▶ What to do
Produce a word-for-word copy of the data below.

──────────────────────────────

Formula  Space group  Case  Functional  Remark  Result  measured
rhombohedral HgBi2Te3  R-3m  -  r2SCAN+rVV10  -  bulk modulus K 22 GPa  -
cubic Ni3Th3Sb4  I-43d  -  HSE  -  theoretical VBM–CBM gap 1.0 eV  -
monoclinic Ca2BN2  C2/m  -  r²SCAN  -  magnetic moment 0.0 μB/atom  -
monoclinic Ba2SiTe4  P2_1/m  -  HSE  -  theoretical minimum direct band gap 1.83 eV  -
Pb2ZnWO6  Pmn21  -  r²SCAN  -  magnetic moment 0.0 μB/atom  -
tetragonal CoBiO4  I4_1md  -  r2SCAN+U  -  mean atomic volume 12 Å3/atom  -
Ce2Ru5Si4  Fmmm  -  r²SCAN  -  largest site-resolved magnetic moment 0.86 μ_B; net magnetization 0.11 T; abs((N_↑ − N_↓)/(N_↑ + N_↓)) at E_F 70 %; FM stabilisation energy against the most favourable competing order 6 meV per magnetic atom  -
tetragonal FeRb2Cl5  P4/mmm  -  r2SCAN+U  -  formation enthalpy -1.7 eV atom⁻¹  -
tetragonal Mg4BeH28B6  P-4  -  r²SCAN  -  mean atomic volume 14 Å3/atom  -
cubic AlCo4Fe3  Im-3m  -  GGA-PBE  -  largest site-resolved magnetic moment 2.81 μ_B; net magnetization 1.79 T; abs((N_↑ − N_↓)/(N_↑ + N_↓)) at E_F 25 %; FM stabilisation energy against the most favourable competing order 137 meV per magnetic atom  -
tetragonal Mo2CrO6  P4_2/mnm  -  GGA-PBE  -  magnetic moment 0.0 μB/atom  -
trigonal OsLaBr  P-3m1  -  GGA-PBE  -  theoretical density 7.08 g/cm^3; cohesive energy of the solid 5.68 eV atom⁻¹; DOS at E_F 0.46 per eV per atom  -
β-TeO3  -  start: r²SCAN  G₀W₀@r2SCAN  -  min. E_g^dir (G0W0, r2SCAN start) 3.39 eV; ΔE_g (direct minus fundamental, G0W0 from r²SCAN) 0.02 eV  -
Mg4Ni2PtO8  C2/m  -  r2SCAN+U  -  largest site-resolved magnetic moment 1.65 μ_B; net magnetization 0.00 T; FM stabilisation energy against the most favourable competing order -122 meV per magnetic atom  -
BeP2O4F4  I4122  -  an optimally tuned hybrid (PBE-based)  -  theoretical difference between the minimum direct gap and the fundamental gap with the optimally tuned hybrid functional 0.00 eV; tuned percentage of short-range HF exchange 39.5 %; Wannier function spread (tuning orbital) 3.38 Å²  -
rhombohedral Rh7Mn5Sb2  R-3m  -  r2SCAN+rVV10  -  theoretical density 10.02 g/cm^3; cohesive energy of the solid 5.08 eV atom⁻¹; DOS at E_F 0.24 per eV per atom  -
orthorhombic SiB4O5N2  Imm2  -  r²SCAN  -  theoretical density 3.39 g/cm^3; cohesive energy of the solid 6.55 eV atom⁻¹  -
tetragonal LiNaB2O4  I-4  -  r2SCAN+rVV10  -  mean atomic volume 8 Å3/atom  -
monoclinic Hf2NiSrO6  C2/m  -  r2SCAN+U  the magnetic order is undecided  largest site-resolved magnetic moment 1.69 μ_B; net magnetization 0.15 T; FM stabilisation energy against the most favourable competing order 0.0 meV per magnetic atom  -
hexagonal Ir3Hf5  P6_3/mcm  -  GGA-PBE  -  formation enthalpy -0.8 eV atom⁻¹  -
triclinic TaSrNa3O5  P-1  -  HSE  -  theoretical minimum direct band gap 5.71 eV  -
CsCl-type AlIr  -  -  r²SCAN  -  theoretical density 13.58 g/cm^3; signed distance to the hull of all other phases (positive above) -132 meV atom⁻¹; cohesive energy of the solid 6.40 eV atom⁻¹; DOS at E_F 0.18 per eV per atom  density 13.709 g/cm³ (X-ray)
tetragonal WCrPb2O6  I4mm  -  r2SCAN+U  -  mean atomic volume 13 Å3/atom  -
monoclinic WK2O3S  C2/m  -  HSE  -  mean atomic volume 21 Å3/atom  -
hexagonal Mn2RbCl5  P6/mmm  -  r2SCAN+U  -  largest site-resolved magnetic moment 4.36 μ_B; net magnetization 0.00 T; FM stabilisation energy against the most favourable competing order -44 meV per magnetic atom  -
rhombohedral InAsF6  R-3  -  HSE  -  theoretical VBM–CBM gap 4.8 eV  -
monoclinic Fe2SiO4F  C2/c  -  r2SCAN+U  -  magnetic moment 0.0 μB/atom  -
TmNi3IrB4  Pmn21  -  GGA-PBE  -  formation enthalpy -0.5 eV atom⁻¹  -
ZrH3  Pm-3n  -  GGA-PBE  -  formation enthalpy -0.4 eV atom⁻¹  -
tetragonal BiAgBa4Te2  I4/mmm  -  r2SCAN+rVV10  -  magnetic moment 0.0 μB/atom  -
hexagonal MoP  -  -  GGA-PBE  -  mean atomic volume 15 Å3/atom  volume 14.35 Å³/atom (diffraction)
cubic Ti3Sb  Pm-3m  -  r²SCAN  -  formation enthalpy -0.4 eV atom⁻¹  -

──────────────────────────────

▶ Expected answer
Formula  Space group  Case  Functional  Remark  Result  measured
rhombohedral HgBi2Te3  R-3m  -  r2SCAN+rVV10  -  bulk modulus K 22 GPa  -
cubic Ni3Th3Sb4  I-43d  -  HSE  -  theoretical VBM–CBM gap 1.0 eV  -
monoclinic Ca2BN2  C2/m  -  r²SCAN  -  magnetic moment 0.0 μB/atom  -
monoclinic Ba2SiTe4  P2_1/m  -  HSE  -  theoretical minimum direct band gap 1.83 eV  -
Pb2ZnWO6  Pmn21  -  r²SCAN  -  magnetic moment 0.0 μB/atom  -
tetragonal CoBiO4  I4_1md  -  r2SCAN+U  -  mean atomic volume 12 Å3/atom  -
Ce2Ru5Si4  Fmmm  -  r²SCAN  -  largest site-resolved magnetic moment 0.86 μ_B; net magnetization 0.11 T; abs((N_↑ − N_↓)/(N_↑ + N_↓)) at E_F 70 %; FM stabilisation energy against the most favourable competing order 6 meV per magnetic atom  -
tetragonal FeRb2Cl5  P4/mmm  -  r2SCAN+U  -  formation enthalpy -1.7 eV atom⁻¹  -
tetragonal Mg4BeH28B6  P-4  -  r²SCAN  -  mean atomic volume 14 Å3/atom  -
cubic AlCo4Fe3  Im-3m  -  GGA-PBE  -  largest site-resolved magnetic moment 2.81 μ_B; net magnetization 1.79 T; abs((N_↑ − N_↓)/(N_↑ + N_↓)) at E_F 25 %; FM stabilisation energy against the most favourable competing order 137 meV per magnetic atom  -
tetragonal Mo2CrO6  P4_2/mnm  -  GGA-PBE  -  magnetic moment 0.0 μB/atom  -
trigonal OsLaBr  P-3m1  -  GGA-PBE  -  theoretical density 7.08 g/cm^3; cohesive energy of the solid 5.68 eV atom⁻¹; DOS at E_F 0.46 per eV per atom  -
β-TeO3  -  start: r²SCAN  G₀W₀@r2SCAN  -  min. E_g^dir (G0W0, r2SCAN start) 3.39 eV; ΔE_g (direct minus fundamental, G0W0 from r²SCAN) 0.02 eV  -
Mg4Ni2PtO8  C2/m  -  r2SCAN+U  -  largest site-resolved magnetic moment 1.65 μ_B; net magnetization 0.00 T; FM stabilisation energy against the most favourable competing order -122 meV per magnetic atom  -
BeP2O4F4  I4122  -  an optimally tuned hybrid (PBE-based)  -  theoretical difference between the minimum direct gap and the fundamental gap with the optimally tuned hybrid functional 0.00 eV; tuned percentage of short-range HF exchange 39.5 %; Wannier function spread (tuning orbital) 3.38 Å²  -
rhombohedral Rh7Mn5Sb2  R-3m  -  r2SCAN+rVV10  -  theoretical density 10.02 g/cm^3; cohesive energy of the solid 5.08 eV atom⁻¹; DOS at E_F 0.24 per eV per atom  -
orthorhombic SiB4O5N2  Imm2  -  r²SCAN  -  theoretical density 3.39 g/cm^3; cohesive energy of the solid 6.55 eV atom⁻¹  -
tetragonal LiNaB2O4  I-4  -  r2SCAN+rVV10  -  mean atomic volume 8 Å3/atom  -
monoclinic Hf2NiSrO6  C2/m  -  r2SCAN+U  the magnetic order is undecided  largest site-resolved magnetic moment 1.69 μ_B; net magnetization 0.15 T; FM stabilisation energy against the most favourable competing order 0.0 meV per magnetic atom  -
hexagonal Ir3Hf5  P6_3/mcm  -  GGA-PBE  -  formation enthalpy -0.8 eV atom⁻¹  -
triclinic TaSrNa3O5  P-1  -  HSE  -  theoretical minimum direct band gap 5.71 eV  -
CsCl-type AlIr  -  -  r²SCAN  -  theoretical density 13.58 g/cm^3; signed distance to the hull of all other phases (positive above) -132 meV atom⁻¹; cohesive energy of the solid 6.40 eV atom⁻¹; DOS at E_F 0.18 per eV per atom  density 13.709 g/cm³ (X-ray)
tetragonal WCrPb2O6  I4mm  -  r2SCAN+U  -  mean atomic volume 13 Å3/atom  -
monoclinic WK2O3S  C2/m  -  HSE  -  mean atomic volume 21 Å3/atom  -
hexagonal Mn2RbCl5  P6/mmm  -  r2SCAN+U  -  largest site-resolved magnetic moment 4.36 μ_B; net magnetization 0.00 T; FM stabilisation energy against the most favourable competing order -44 meV per magnetic atom  -
rhombohedral InAsF6  R-3  -  HSE  -  theoretical VBM–CBM gap 4.8 eV  -
monoclinic Fe2SiO4F  C2/c  -  r2SCAN+U  -  magnetic moment 0.0 μB/atom  -
TmNi3IrB4  Pmn21  -  GGA-PBE  -  formation enthalpy -0.5 eV atom⁻¹  -
ZrH3  Pm-3n  -  GGA-PBE  -  formation enthalpy -0.4 eV atom⁻¹  -
tetragonal BiAgBa4Te2  I4/mmm  -  r2SCAN+rVV10  -  magnetic moment 0.0 μB/atom  -
hexagonal MoP  -  -  GGA-PBE  -  mean atomic volume 15 Å3/atom  volume 14.35 Å³/atom (diffraction)
cubic Ti3Sb  Pm-3m  -  r²SCAN  -  formation enthalpy -0.4 eV atom⁻¹  -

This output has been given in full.